It can be seen in the percentage of stocks making new 52-week lows.

Shades of 1987 and 2008 in Current Level of Stocks Getting Crushed
Traders, clerks and brokers speak on telephones on the trading floor of the open outcry pit at the London Metal Exchange (LME) (Photographer: Luke MacGregor/Bloomberg)  

(Bloomberg) -- Take a peek beneath the surface of the latest turmoil in U.S. equities and you’ll find upheaval of a magnitude on par with the two biggest market crashes of the past four decades.

It can be seen in the percentage of stocks making new 52-week lows. Currently 38 percent of equities on the Nasdaq and New York Stock Exchange are trading below that level. Since 1984, there were only eight days when a bigger proportion of shares did so, according to Sundial Capital Research.

Two of them were in 1987 -- during the famous Black Monday crash, when the Dow Jones Industrial Average lost 23 percent in one day, and then again during the following session. The rest were in the aftermath of the collapse of Lehman Brothers in October and November 2008.

“There are more than hints of panic in the air today,” Jason Goepfert, president of Sundial Capital Research, wrote in a note Thursday. “There is clear evidence of wholesale selling on a level we rarely see.”

Shades of 1987 and 2008 in Current Level of Stocks Getting Crushed

When at least 35 percent of the stocks on the Nasdaq and New York Stock Exchange made new 52-week lows before, the S&P 500 Index rose on average 3.8 percent in the next week and 3 percent in the next month. There’s no guarantee this will happen this time. The benchmark gauge has fallen 16 percent since its September high, piercing one technical support level after another along the way.

**What you should do:**
Using the article on stocks at 52-week lows, answer the following:
(a) What percentage did the Dow Jones Industrial Average lose in one day during the Black Monday crash?
(b) Who is the president of Sundial Capital Research?
(c) By what percentage has the benchmark gauge fallen since its September high?

**Extracted material:**
Br7 0.00180 0.00309 -0.00176
Br8 -0.00069 0.00139 0.00065
Br9 -0.00088 0.00125 0.00272
Br10 -0.00137 0.00018 -0.00244
Br11 -0.00136 -0.00257 0.00054
Br12 -0.00140 0.00094 -0.00096
Br13 -0.00053 0.00205 -0.00052
Br14 0.00144 -0.00043 0.00063
Br15 0.00155 0.00051 0.00118
Br16 0.00145 -0.00118 -0.00033
Br17 0.00101 -0.00040 -0.00132
Br18 0.00078 0.00111 -0.00032
Br19 -0.00130 0.00137 0.00019
Br20 -0.00113 0.00041 0.00209
Br21 -0.00104 0.00046 -0.00114
Br22 -0.00175 0.00157 -0.00032
Br23 -0.00191 -0.00088 -0.00098
Br24 0.00041 0.00384 -0.00190
Br25 0.00136 0.00062 0.00034
Br26 0.00151 0.00053 0.00113
Br27 0.00167 0.00001 -0.00140
Br28 0.00234 0.00112 -0.00237
Br29 0.00102 -0.00115 0.00081
Br30 0.00593 0.00177 0.00614
Br31 -0.00092 -0.00008 0.00366
Br32 -0.00096 0.00038 -0.00064
Br33 -0.00129 0.00260 0.00080
Br34 -0.00124 -0.00068 -0.00580
Br35 -0.00012 -0.00459 -0.00174
Br36 -0.02716 0.00883 0.04404
Br37 0.00661 -0.00079 0.00496
Br38 0.00108 -0.00015 -0.00075
Br39 0.00102 0.00030 -0.00495
Br40 0.00009 -0.00442 -0.00225
Br41 0.00866 -0.01379 0.00916
Br42 -0.01564 0.00351 0.03318
Br43 -0.00080 0.00147 -0.00482
Br44 -0.00116 0.00144 -0.00208
Gd1 0.00027 0.00078 0.00355
Gd2 0.00789 0.00964 0.01169
Gd3 -0.00043 -0.00328 0.00091
Gd4 0.00040 0.00621 -0.00095
Ho1 -0.00462 -0.00214 -0.01035
Ho2 0.00020 -0.00251 -0.00166
Ho3 0.00001 -0.00052 0.00557
Ho4 0.02125 0.01068 -0.12440
Sc1 0.00041 -0.00053 -0.00075
Sc2 -0.00137 -0.00783 0.00224
Sc3 -0.00545 -0.00177 -0.00848
Sc4 -0.00880 0.00614 0.02430
Sn1 0.00037 -0.00036 0.00102
Sn2 0.00014 0.00309 0.00238
Sn3 0.00025 -0.00071 0.00570
Sn4 0.00077 -0.00929 0.01021

Ho4 moved by 0.00210 0.00109 -0.01481
Br1 -0.00184 -0.00102 0.00384
Br2 -0.00115 0.00083 -0.00025
Br3 0.00300 0.00264 -0.00545
Br4 -0.00913 0.01216 -0.00883
Br5 0.00091 0.00058 0.00064
Br6 0.00109 0.00139 0.00152
Br7 0.00063 -0.00329 0.00330
Br8 -0.00193 0.00005 -0.00145
Br9 0.00036 -0.00067 -0.00178
Br10 -0.00146 0.00059 0.00428
Br11 -0.00152 0.00232 0.00055
Br12 -0.00149 0.00101 0.00236
Br13 -0.00098 -0.00100 0.00026
Br14 0.00164 -0.00127 -0.00212
Br15 0.00035 -0.00045 -0.00068
Br16 0.00117 -0.00083 0.00074
Br17 0.00086 -0.00003 0.00213
Br18 0.00087 -0.00160 0.00096
Br19 -0.00219 -0.00013 -0.00211
Br20 0.00010 -0.00039 -0.00111
Br21 -0.00125 0.00113 0.00178
Br22 -0.00138 0.00166 -0.00039
Br23 -0.00184 -0.00002 0.00324
Br24 -0.00151 -0.00288 0.00193
Br25 0.00201 -0.00063 -0.00292
Br26 0.00034 -0.00073 -0.00098
Br27 0.00113 0.00087 0.00074
Br28 0.00045 -0.00201 0.00185
Br29 0.00174 0.00015 0.00151
Br30 -0.00930 -0.00060 -0.00834
Br31 0.00165 -0.00011 -0.00471
Br32 -0.00114 0.00002 0.00206
Br33 -0.00090 -0.00302 0.00034
Br34 -0.00271 0.00155 0.00823
Br35 -0.00150 0.00449 0.00100
Br36 0.02887 -0.01017 -0.04313
Br37 -0.00517 0.00012 -0.00482
Br38 0.00024 -0.00138 0.00144
Br39 0.00193 -0.00199 0.00521
Br40 0.00223 0.00304 0.00301
Br41 -0.01170 0.01364 -0.01092
Br42 0.01684 -0.00431 -0.03645
Br43 -0.00062 -0.00019 0.00547
Br44 -0.00174 -0.00032 0.00109
Gd1 -0.00020 0.00060 -0.00555
Gd2 -0.00764 -0.01037 -0.01051
Gd3 0.00116 0.00093 -0.00055
Gd4 -0.00197 -0.00522 -0.00255
Ho1 0.00589 0.00147 0.01397
Ho2 0.00044 0.00045 0.00493
Ho3 -0.00038 0.00010 -0.00752
Ho4 -0.02081 -0.01048 0.12821
Sc1 0.00032 0.00183 -0.00217
Sc2 0.00094 0.00574 -0.00473
Sc3 0.00715 0.00169 0.01299
Sc4 0.00953 -0.00405 -0.02734
Sn1 0.00029 -0.00174 -0.00477
Sn2 -0.00010 -0.00311 0.00010
Sn3 -0.00044 0.00103 -0.00930
Sn4 -0.00016 0.01196 -0.00824

Sc1 moved by 0.01500 0.00003 -0.00003
Br1 0.00065 -0.00076 -0.00090
Br2 0.03735 0.00780 0.01264
Br3 0.00191 0.00006 -0.00087
Br4 0.00038 -0.00034 0.00011
Br5 0.00123 -0.00025 -0.00170
Br6 0.00134 -0.00014 0.00017
Br7 0.00150 -0.00173 0.00090
Br8 -0.00115 0.00213 0.00035
Br9 0.00010 -0.00018 0.00186
Br10 -0.00147 0.00067 0.00110
Br11 -0.00146 -0.00001 0.00073
Br12 0.01526 -0.00103 -0.01571
Br13 0.01558 -0.01045 0.00800
Br14 0.00123 -0.00055 0.00111
Br15 -0.00028 -0.00024 0.00036
Br16 0.00264 -0.00081 -0.00024
Br17 0.00117 -0.00036 0.00153
Br18 0.03527 0.00561 0.01041
Br19 -0.00225 -0.00037 -0.00002
Br20 0.00434 -0.00139 -0.00972
Br21 -0.00071 0.00026 0.00200
Br22 -0.00164 0.00149 -0.00013
Br23 -0.00123 -0.00144 0.00258
Br24 0.00018 -0.00104 0.00041
Br25 0.00166 0.00010 -0.00130
Br26 -0.00005 0.00113 -0.00009
Br27 0.00200 -0.00030 -0.00090
Br28 0.00143 -0.00047 -0.00014
Br29 0.01775 -0.01115 0.00817
Br30 -0.00168 0.00036 -0.00084
Br31 0.00178 -0.00055 -0.00209
Br32 -0.00113 0.00001 0.00109
Br33 -0.00112 -0.00017 0.00072
Br34 -0.00198 0.00013 0.00110
Br35 -0.00070 -0.00110 -0.00021
Br36 0.00165 -0.00113 -0.00129
Br37 0.00057 -0.00048 -0.00011
Br38 0.00076 -0.00101 0.00034
Br39 0.00152 -0.00089 0.00010
Br40 0.00162 -0.00286 0.00080
Br41 -0.00160 0.00008 -0.00085
Br42 -0.00026 -0.00029 0.00002
Br43 -0.00075 0.00052 0.00046
Br44 -0.00146 0.00056 -0.00044
Gd1 -0.00733 -0.00271 0.00017
Gd2 0.00007 -0.00049 0.00020
Gd3 0.00033 -0.00116 -0.00083
Gd4 -0.01326 0.01407 -0.00761
Ho1 0.00238 0.00043 0.00102
Ho2 0.00615 -0.00353 -0.00690
Ho3 -0.00058 0.00058 -0.00156
Ho4 0.00063 0.00031 0.00199
Sc1 -0.10235 -0.00495 0.00468
Sc2 -0.01485 0.01167 -0.00855
Sc3 0.00103 -0.00099 0.00325
Sc4 0.00033 0.00289 -0.00139
Sn1 -0.00206 0.00232 -0.00286
Sn2 -0.00027 0.00012 -0.00030
Sn3 -0.00048 0.00066 -0.00162
Sn4 0.00031 0.00136 0.00077

Sc1 moved by -0.01500 -0.00003 0.00003
Br1 -0.00387 0.00020 0.00153
Br2 -0.03747 -0.00614 -0.01222
Br3 0.00205 0.00011 -0.00185
Br4 0.00109 -0.00040 0.00054
Br5 0.00091 0.00087 0.00106
Br6 0.00112 -0.00015 -0.00076
Br7 0.00093 0.00154 0.00062
Br8 -0.00147 -0.00067 -0.00115
Br9 -0.00063 0.00077 -0.00092
Br10 -0.00136 0.00010 0.00076
Br11 -0.00143 -0.00025 0.00035
Br12 -0.01821 0.00290 0.01667
Br13 -0.01720 0.01125 -0.00820
Br14 0.00185 -0.00115 -0.00261
Br15 0.00217 0.00029 0.00013
Br16 -0.00004 -0.00122 0.00066
Br17 0.00069 -0.00007 -0.00073
Br18 -0.03548 -0.00738 -0.01053
Br19 -0.00125 0.00159 -0.00190
Br20 -0.00538 0.00149 0.01112
Br21 -0.00159 0.00133 -0.00138
Br22 -0.00148 0.00175 -0.00057
Br23 -0.00252 0.00052 -0.00030
Br24 -0.00130 0.00202 -0.00040
Br25 0.00173 -0.00010 -0.00132
Br26 0.00190 -0.00129 0.00024
Br27 0.00080 0.00119 0.00024
Br28 0.00135 -0.00044 -0.00038
Br29 -0.01488 0.01043 -0.00591
Br30 -0.00141 0.00095 -0.00115
Br31 -0.00106 0.00034 0.00106
Br32 -0.00097 0.00039 0.00033
Br33 -0.00107 -0.00027 0.00041
Br34 -0.00198 0.00075 0.00135
Br35 -0.00091 0.00099 -0.00054
Br36 0.00170 -0.00113 -0.00134
Br37 0.00055 -0.00037 0.00011
Br38 0.00056 -0.00052 0.00035
Br39 0.00142 -0.00080 0.00015
Br40 0.00072 0.00144 -0.00006
Br41 -0.00149 -0.00009 -0.00078
Br42 -0.00033 -0.00003 0.00023
Br43 -0.00067 0.00075 0.00019
Br44 -0.00144 0.00055 -0.00053
Gd1 0.00746 0.00409 -0.00222
Gd2 0.00014 -0.00031 0.00091
Gd3 0.00041 -0.00120 0.00122
Gd4 0.01162 -0.01297 0.00406
Ho1 -0.00108 -0.00098 0.00260
Ho2 -0.00549 0.00145 0.01015
Ho3 0.00021 -0.00099 -0.00040
Ho4 0.00007 0.00027 0.00183
Sc1 0.10282 0.00608 -0.00764
Sc2 0.01452 -0.01391 0.00611
Sc3 0.00065 0.00077 0.00127
Sc4 0.00037 -0.00077 -0.00155
Sn1 0.00273 -0.00444 -0.00088
Sn2 0.00031 -0.00014 0.00280
Sn3 0.00029 -0.00034 -0.00198
Sn4 0.00030 0.00139 0.00116

Sc1 moved by -0.00184 0.01489 0.00001
Br1 -0.00184 -0.00079 -0.00473
Br2 0.01099 0.01207 0.00392
Br3 0.00179 0.00030 -0.00048
Br4 0.00159 -0.00214 0.00168
Br5 0.00132 -0.00080 -0.00132
Br6 0.00128 0.00034 -0.00098
Br7 -0.00065 -0.00634 0.00055
Br8 -0.00127 0.00088 -0.00114
Br9 -0.00305 0.00045 0.00669
Br10 -0.00167 0.00007 -0.00016
Br11 -0.00145 0.00042 0.00048
Br12 -0.00748 0.00847 0.01030
Br13 -0.02298 0.03207 -0.01506
Br14 0.00186 -0.00044 -0.00197
Br15 0.00205 0.00307 0.00008
Br16 0.00104 0.00281 0.00007
Br17 0.00106 0.00020 0.00097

**Solution:**
(a) 23 percent
(b) Jason Goepfert
(c) 16 percent